With the public notice last year of at least the possibility of one oilfield service firm contemplating laying off workers, sharply lower global oil prices at the start of the new year are sending some economic aftershocks of uncertainty through California’s oil and natural gas sector, not unlike other parts of the nation.

So far, it isn’t clear if the notification by Calgary, Alberta-based Ensign Energy Services Inc. about the possibility of laying off up to 700 workers in Kern County is an isolated case or an indication of what is ahead on a broader basis.

A source in Alberta familiar with the company’s action cautioned that there are currently no plans to lay off workers, but Ensign felt legally obligated to alert state employment authorities of the possibility, given the chance of drilling rigs being shut down. Ultimately, whether there are layoffs or not will depend on what Ensign’s customers decide to do with their drilling plans this year, the source said.

A spokesperson with the Western States Petroleum Association (WSPA), which includes the state’s largest oil and gas operators, told NGI on Wednesday that he was unaware of any other layoff announcements, adding that WSPA members are generally the “big guys and can usually weather cyclical changes a little longer than smaller producers.”

He said he had only heard anecdotally that there might be some cutbacks in Kern County and elsewhere, but without any specifics. Similarly, officials at the state Division of Oil, Gas and Geothermal Resources, which oversees oil and gas activity in California, told NGI they were unaware of any specific layoff plans due to the oil price situation.

A major exploration and production company in the state, California Resources Corp. (CRC), which was recently spun off from Occidental Petroleum Corp., has said it is taking a close look at its operating plans and budgets for the new year in light of the steep oil price decline.

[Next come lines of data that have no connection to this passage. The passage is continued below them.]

AuSc [Cmcm]
functional: ML-r2SCAN meta-GGA
shear modulus: 27.8 GPa

AlSr3C(210) slab [Pm-3m]
functional: ML-r2SCAN+rVV10
work function: 2.62 eV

Formula, Symmetry, Functional, Shear modulus [GPa]
SrLi3Cu22Ir3, R-3m, ML-r2SCAN, 51
La4SiO2, "Ibam, #72", ML-r²SCAN+rVV10, 26.6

## KCrGe3SbTe5Se2 [#43]
ML-r²SCAN+rVV10 results
effective mass of holes in the c direction: 2.48 m₀

## C8H5SrNO2S [#11]
ML-r²SCAN+rVV10 results
effective mass of holes in the c direction: 3.6 m₀

## GaSiSbO6 [P42nm]
ML-r2SCAN meta-GGA results
effective mass of holes in the c direction: 1.99 m₀

## Cs3CrF6 [Pbca]
ML-r²SCAN+U results
effective mass of holes in the c direction: 49 m₀

## BaNiZnF6 [P-31c]
ML-r2SCAN meta-GGA results
effective mass of holes in the c direction: 20.2 m₀

## Na2Nb4O11 [#60]
ML-r2SCAN meta-GGA results
effective mass of holes in the c direction: 6.2 m₀

## SrLaAl3O7 [Cmm2]
ML-r2SCAN meta-GGA results
effective mass of holes in the c direction: 4.6 m₀

## Na3Li2AlSi2O8 [#64]
ML-r2SCAN meta-GGA results
effective mass of holes in the c direction: 7.1 m₀

## Li2BeGeSe4 [#82]
ML-r2SCAN meta-GGA results
effective mass of holes in the c direction: 0.58 m₀

## Ag3Ca3AlSb4 [#186]
ML-r²SCAN+rVV10 results
effective mass of holes in the c direction: 0.243 m₀

## HgMnWO6 [#149]
ML-r²SCAN+U results
effective mass of holes in the c direction: 1.33 m₀

## Ca4NiTc2O12 [#166]
ML-r²SCAN+U results
effective mass of holes in the c direction: 4.7 m₀

## La3Y2TlCr3O18 [P-1]
ML-r2SCAN meta-GGA results
effective mass of holes in the c direction: 8.7 m₀

## K6Na4Ge20O45 [#176]
ML-r2SCAN meta-GGA results
effective mass of holes in the c direction: 4.6 m₀

## Mg2PdO4 [#91]
ML-r2SCAN meta-GGA results
effective mass of holes in the c direction: 4.4 m₀

## NaInTeS [#24]
ML-r²SCAN+rVV10 results
effective mass of holes in the c direction: 0.68 m₀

Surrogate-model predictions for real and hypothetical materials (not first-principles results)

When ZnIn2GeO6 (R3) is calculated with ML-r²SCAN shifted to the HSE06 gap, the Δn at 589 nm is 0.049.
When FeTeS3 (C2/m) is calculated with ML-r²SCAN+rVV10 shifted to the HSE06 gap, the Δn at 589 nm is 1.30.
We ran ML-r²SCAN shifted to the HSE06 gap + SOC on Cs2PbI3Cl (Immm) and found that its Δn at 589 nm is 0.52.
We ran ML-r²SCAN+rVV10 shifted to the HSE06 gap on Sb12H11ClCaO (P21) and found that its Δn at 589 nm is 0.57.
We ran ML-r²SCAN shifted to the HSE06 gap on PrGd7Ga8GeO26 (Cmm2) and found that its Δn at 589 nm is 0.0243.
We ran ML-r²SCAN shifted to the HSE06 gap on Mg2BaS3 (Fdd2) and found that its Δn at 589 nm is 0.0202.
We ran ML-r²SCAN+U shifted to the HSE06 gap on CuAu3(PO4)4 (Pm) and found that its Δn at 589 nm is 1.14.
We ran ML-r²SCAN+rVV10 shifted to the HSE06 gap on Cs2FeCuP5 (P2/c) and found that its Δn at 589 nm is 1.08.
When Mn2O2(PO4) (C2/m) is calculated with ML-r²SCAN+U shifted to the HSE06 gap, the Δn at 589 nm is 0.77.
We ran ML-r²SCAN+rVV10 shifted to the HSE06 gap on C14H18BrNO3 (P-1) and found that its Δn at 589 nm is 0.29.
When C3H4LiN7O (P2_1) is calculated with ML-r²SCAN+rVV10 shifted to the HSE06 gap, the Δn at 589 nm is 0.31.
We ran ML-r²SCAN+rVV10 shifted to the HSE06 gap on AuGaSe2 (P4_2/m) and found that its Δn at 589 nm is 0.079.
When Ba3YP3 (Pnma) is calculated with ML-r²SCAN+rVV10 shifted to the HSE06 gap, the Δn at 589 nm is 0.204.
When Co(AsF6)(BF4) (Pnma) is calculated with ML-r²SCAN shifted to the HSE06 gap, the Δn at 589 nm is 0.0103.
When NaPuH2Cl8 (P-1) is calculated with ML-r²SCAN+rVV10 shifted to the HSE06 gap, the Δn at 589 nm is 0.166.
We ran ML-r²SCAN shifted to the HSE06 gap on SHg(CO3)2 (P21/c) and found that its Δn at 589 nm is 0.29.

## tetragonal Al1 Cu1 Te4 Zn2 [I-42m], Si substituting for Al
an ML model of the study of a defect (r2SCAN, against HSE06's band edges) results
remark: further charges may be stable
ΔE_f of the defect at midgap under optimal growth conditions for its formation: 0.97 eV

## monoclinic Cu2 O4 Zn1 [Cc]
ML-r2SCAN+rVV10 results
predicted energy band gap: 0.34 eV

## amorphous Ga10Ge14Si76
ML-r2SCAN+D3 results
remark: a learned potential made the glass
predicted E_g excluding tail states: 1.71 eV

## InGa7P8 [F-43m], O on P's site
ML-r2SCAN with HSE06 band edges results
remark: further charges may be stable
(0/−1) thermodynamic transition level above the valence band edge: 1.43 eV

## a-Ge20Si23Ga14S43
an ML model of a learned potential results
ρ_mass: 3.03 g/cm^3

## tetragonal Ag1 In3 P2 Se2 [P-4m2], interchange of one Ag atom and one In atom, charge: 0
ML-r2SCAN+rVV10 results
site-exchange energy for two neighboring atoms: 0.83 eV

## β-TeO3, Al substituting for Te
ML-r2SCAN with HSE06 band edges results
remark: further charges may be stable
(+1/0) thermodynamic transition level above the valence band edge: 1.03 eV

## tetragonal Ca1 Na3 Sb3 Sn2 [P-42m], (101) facet, from the bulk band edges
ML-r2SCAN+rVV10 results
IP: 3.46 eV

## CrCoNi14 [Amm2], Ni and Cr on each other's sites, charge: 0
ML-DFT-r2SCAN results
site-exchange energy for two neighboring atoms: -0.23 eV

## tetragonal O2 Se1 Zn3 [P42/mnm]
ML-DFT-HSE06 results
predicted energy band gap: 1.76 eV

## orthorhombic Co1 Ni7 Rh1 Ti7 V16 [Cmmm], (151) facet
ML-DFT-r2SCAN results
γ_surf: 2.52 J m⁻²

## monoclinic K1 Li7 Pb1 S6 [Pm]
ML-DFT-r2SCAN results
CBM effective mass: 0.56 m₀

## rhombohedral RbTbSe2 (10-14) covered by orthorhombic SrSnO3 (001)
ML-r2SCAN+rVV10 with HSE06 band edges results
remark: 4f levels left out
ΔE_v (SrSnO3 relative to RbTbSe2): -2.55 eV

## monoclinic Hf2 Mg1 N4 Na2 [C2/c], neutral N monovacancy, N-rich
ML-DFT-r2SCAN results
E_form: 3.86 eV

## trigonal I1 Li1 [P-3m1], (12-32) facet, from the bulk band edges
ML-DFT-HSE06 results
IP: 6.86 eV

## cubic Ir [Fm-3m], S in dilute solid solution
ML-DFT-r2SCAN results
dissolution energy from the elemental solute: 2.83 eV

“We do not anticipate employee layoffs based on the current commodity prices [$50/bbl], although our activity level is decreasing,” said Margita Thompson, vice president for communications at CRC. “Since we operate the vast majority of our fields and own much of our acreage in fee, we have the ability to change our activity levels rapidly to reflect market conditions.”

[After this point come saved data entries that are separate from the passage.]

Estimates, from a fitted model

Columns: ML-estimated bandgap [eV]; ML-estimated bulk modulus B [GPa]; ML-estimated formation enthalpy [eV per atom]; ML-estimated thermal conductivity k [W/m·K]; ML-estimated volume per atom [Å³]
Cu₁.₁Pt₀.₈₃Er₀.₀₅₆Tm₀.₀₈₄Bi₀.₉₇Se₂.₉₆, 0.70 50 -0.44 0.64 23
Cl₄HgRb₂, 3.8 13.5 -1.64 0.62 33
Y2Zr3Ni3Se12, 0.57 59 -1.32 1.3 22
Na0.3Li0.7SrP, 1.9 44.6 -1.06 2.4 23
Ga0.938In0.062P0.05Sb0.95 (F-43m), 0.68 57 -0.21 7.9 28
Ag₅CsP₂S₈, 2.6 37.7 -0.46 0.26 23
Ni₂O₈Sn₃, 2.8 181 -1.73 9 11.4
FeSe0.6S0.4, 0.8 38.8 -0.43 4.2 17.9
Gd₂O₇Ta₂, 2.5 178 -3.42 3.4 12.8
CsLaGeS3.84Se0.16, 3.4 23.9 -1.54 0.8 29
La0.6Sr1.4EuO4, 3.5 101 -3.38 2.1 16.1
Zr₀.₆Ti₀.₄S₃ (P2₁/m), 1.5 46.6 -1.47 3.4 19.5
HfLa₂OSe₄, 1.4 73 -2.41 1.3 23
Ba₃Cs₂Se₄, 3.3 24.5 -1.99 0.78 39
NaInS₁.₇Se₀.₃, 2.8 44.7 -1.06 1.3 22
Ag2CdGe2S6, 2.4 40.7 -0.44 0.54 22
Ir₀.₁₃₄Rh₀.₅₃₆Se₂, 0.63 95 -0.43 2.7 19.6
K₂PS₂.₉₇O₀.₀₃, 3.6 18.0 -1.14 1.0 27
Mo₀.₃₈W₀.₆₂S₂ (P6₃/mmc), 2.0 55 -0.94 80 17.8
Er₂S₄Zn (Fd-3m), 2.5 76 -1.94 2.8 23
Sb₂Cu₀.₉₈K₀.₀₂S₅Te, 1.2 30.4 -0.21 1.1 24
Tb2Se3, 1.8 75 -2.11 1.4 25
Ba2YTa0.5Nb0.5O6, 3.9 146 -3.46 2.6 15.0
K₀.₀₈Cs₀.₉₂HgBr₃, 2.9 20.9 -1.21 0.35 37
Na₀.₉₅Li₀.₀₅F, 10.9 48.0 -2.99 10 12.3
Cd₄CsNd₅Se₁₂, 2.0 43.9 -1.58 0.73 28
EuSbKSe3 (Pnma), 1.3 25.1 -1.28 0.80 31
KBaAl5O9, 5.8 88 -3.33 2.7 13.8
Si₀.₈Sn₀.₂O₂ (P4₂/mnm), 6.6 274 -2.82 24 8.7
NbO₆RhSr₂, 1.9 170 -2.71 3.3 12.5
AsPZn, 1.5 57 -0.30 4.0 21
O₀.₈Se₀.₂, 4.0 10.4 -0.20 3.3 16.2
This thesis concerns AlGd2, which has an ML-estimated elastic constant c11 of 80 GPa.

Without giving any specifics, which the company maintains as proprietary, Thompson said CRC is “adjusting” its planning to reflect the current pricing environment as it finalizes its capital plans for this year. “One of our key principles is to live within our cash flow,” she said.

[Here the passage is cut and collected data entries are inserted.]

# Learned estimates of DFT results (not calculations)

When CaCd2H2C2O8 (space group P21/c) (at 300 K) is calculated with ML-r2SCAN, the frequency at which the normalised accumulated lattice thermal conductivity reaches 50% is 46.2 cm^-1.
We ran ML-r²SCAN+rVV10 on Ba₂GeS₂Se₂ (space group P2₁/m) (evaluated at temperature T = 300 K) and found that its frequency at which the normalised accumulated lattice thermal conductivity reaches 50% is 31.1 cm^-1.
When Y₄Ta₂NbAlTe₂O₁₈ (space group Pca2₁) (evaluated at temperature T = 300 K) is calculated with ML-r2SCAN, the frequency at which the normalised accumulated lattice thermal conductivity reaches 50% is 52.1 cm^-1.
When NaYSe2 (space group R-3m) (at 300 K) is calculated with ML-r²SCAN+rVV10, the frequency at which the normalised accumulated lattice thermal conductivity reaches 50% is 73.1 cm^-1.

# Machine-learning estimates for possibly hypothetical materials

We ran ML-r2SCAN on a neutral sulfur vacancy in Cs3AcS3 in P213 (S-rich conditions) and found that its energy of formation is 4.78 eV.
ML estimates for possibly hypothetical materials (not simulated directly).

Hf-Mn-Rh-Ir compound HfMnRhIr (space group #216), (210)-oriented surface by ML-r²SCAN -> surface energy per unit area 2.4 J/m2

# Learned estimates of DFT results

Calculations on tetragonal In1 N5 Y4(101) in I4/m with ML-r²SCAN yield a surface energy γ of 1.41 J m⁻².

Calculations on monoclinic Ag1 Be1 Br4 Tl1 in P21/m with ML-r2SCAN+rVV10 yield an E_f of -0.90 eV per atom.

Calculations on Pb15AuTe24 in P1 with ML-r2SCAN+rVV10 yield an estimated band gap of 0.00 eV.

Calculations on trigonal Au2 Ca2 Ga1 Ge1 in P3m1 with ML-r²SCAN yield an E_f of -0.73 eV per atom.

With ML-r²SCAN, we obtain for Hf4GeSi3 in Pmm2 a bulk resistivity at room temperature of 20.3 μΩ cm.

With ML-r2SCAN+rVV10 with HSE06 band edges, we obtain for Pt2Si(112) [I4/mmm] on a Cu3NbS4(110) [P-43m] substrate (remark: this method failed a lab check) a Schottky barrier Φ_n of 1.36 eV.

With ML-r2SCAN with HSE06 band edges, we obtain for ZnO(0001) contacted by ScAg4 (remark: this method failed a lab check) a Schottky barrier Φ_n of -0.68 eV.

With ML-HSE06 + SOC, we obtain for the junction between Zn0.4375Cd0.3125Mg0.25S0.125Te0.875 and CdxMg1−xS (x = 0.0625) on a (001) InP substrate (remark: this method failed a lab check) an E_v(Zn0.4375Cd0.3125Mg0.25S0.125Te0.875) - E_v(Cd0.0625Mg0.9375S) of 2.12 eV.

Calculations on Cd3Al on amorphous ZrO2 with 4.5 O/nm² between them with ML-r²SCAN (remark: a learned potential made the glass) yield an unrelaxed work of separation of 3.37 J m⁻².

Calculations on orthorhombic Be3 Cl3 I4 Tl1 in Ima2 with ML-r2SCAN+rVV10 yield an E_f of -1.09 eV per atom.

Calculations on orthorhombic C6 Gd1 N9(001) in Cmcm (from the bulk band edges) with ML-HSE06 yield an ionization potential of 8.02 eV.

With ML-r²SCAN, we obtain for the amorphous SiO2/HfO2 interface modified by an oxide layer of 75 at.% Al and 25 at.% Bi on a cation basis (remark: a learned potential made the glass; this method failed a lab check; the HfO2 is largely crystalline) a threshold voltage shift of -0.133 V.

With ML-r²SCAN, we obtain for tetragonal As1 Ti1 Zr1 in I4/mmm a bulk resistivity at room temperature of 20.2 μΩ cm.

Calculations on C6H12CaIrO12 in C2/c with ML-r2SCAN+U+rVV10 yield an average electron effective mass of 23.5 m_0.

With ML-r2SCAN+rVV10 with HSE06 band edges, we obtain for Ge on P's site in MgGeP2 in I-42d (in the growth that favours it most) (remark: further charges may be stable) a midgap formation energy of 1.52 eV.

Calculations on BeCu2Hg2TeSe4S2 in Fmm2 with ML-HSE06 yield an estimated band gap of 0.77 eV.

With ML-r²SCAN, we obtain for orthorhombic O4 Sb1 Sr1 in Pbcm an E_f of -1.96 eV per atom.

Calculations on neutral v_Rh in trigonal As2 Ca8 Ga2 Rh7 in P-3m1 (at the Rh-rich extreme) with ML-r2SCAN+rVV10 yield an energy of formation of 0.71 eV.

Calculations on amorphous La0.6Al0.4O1.5 on Ge with ML-r2SCAN with hybrid band edges (remark: a learned potential made the glass; this method failed a lab check) yield a conduction band offset (barrier for electrons) of 2.95 eV.

Calculations on β-Al0.75In0.5Ga0.75O3/β-Al1.5In0.25Ga0.25O3 on β-Al0.75In0.5Ga0.75O3(010) with an ML model of a dielectric-dependent hybrid + SOC (remark: this method failed a lab check) yield an E_c(β-Al1.5In0.25Ga0.25O3) - E_c(β-Al0.75In0.5Ga0.75O3) of 0.92 eV.

With ML-r2SCAN+rVV10 with HSE06 band edges, we obtain for Cr_Mg in orthorhombic Be3 Mg1 Te4 in Amm2 (optimal growth conditions for forming the defect) (remark: further charges may be stable) a midgap formation energy of 0.76 eV.

With ML-r2SCAN with HSE06 band edges, we obtain for c-BN(001) contacted by TiSi (remark: this method failed a lab check) a Schottky barrier Φ_n of 3.16 eV.

With an ML model of the study of adsorption in HSE06 (starting from r2SCAN's structures), we obtain for orthorhombic Ir3 Lu1 Sn2(103) in Imma an E_ads of OH (HSE06) of -0.84 eV.

With ML-r²SCAN, we obtain for tetragonal Co9 Li1 Mg2 in P4/mmm a plasma frequency of 5.20 eV.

According to the California Employment Development Department (EDD), Kern County had 11,800 people employed in the oil and gas industry in October, a sharp decline from September, when oil prices were dropping but still were above current levels.

In the wake of the last big oil price drop, petroleum industry jobs in the county dropped from 10,300 in November 2008 to 8,400 a year later, according to a recent Bakersfield Californian report.

Ensign’s notice, which was posted on the EDD website, indicated that the layoffs were supposed to be effective in mid-December last year.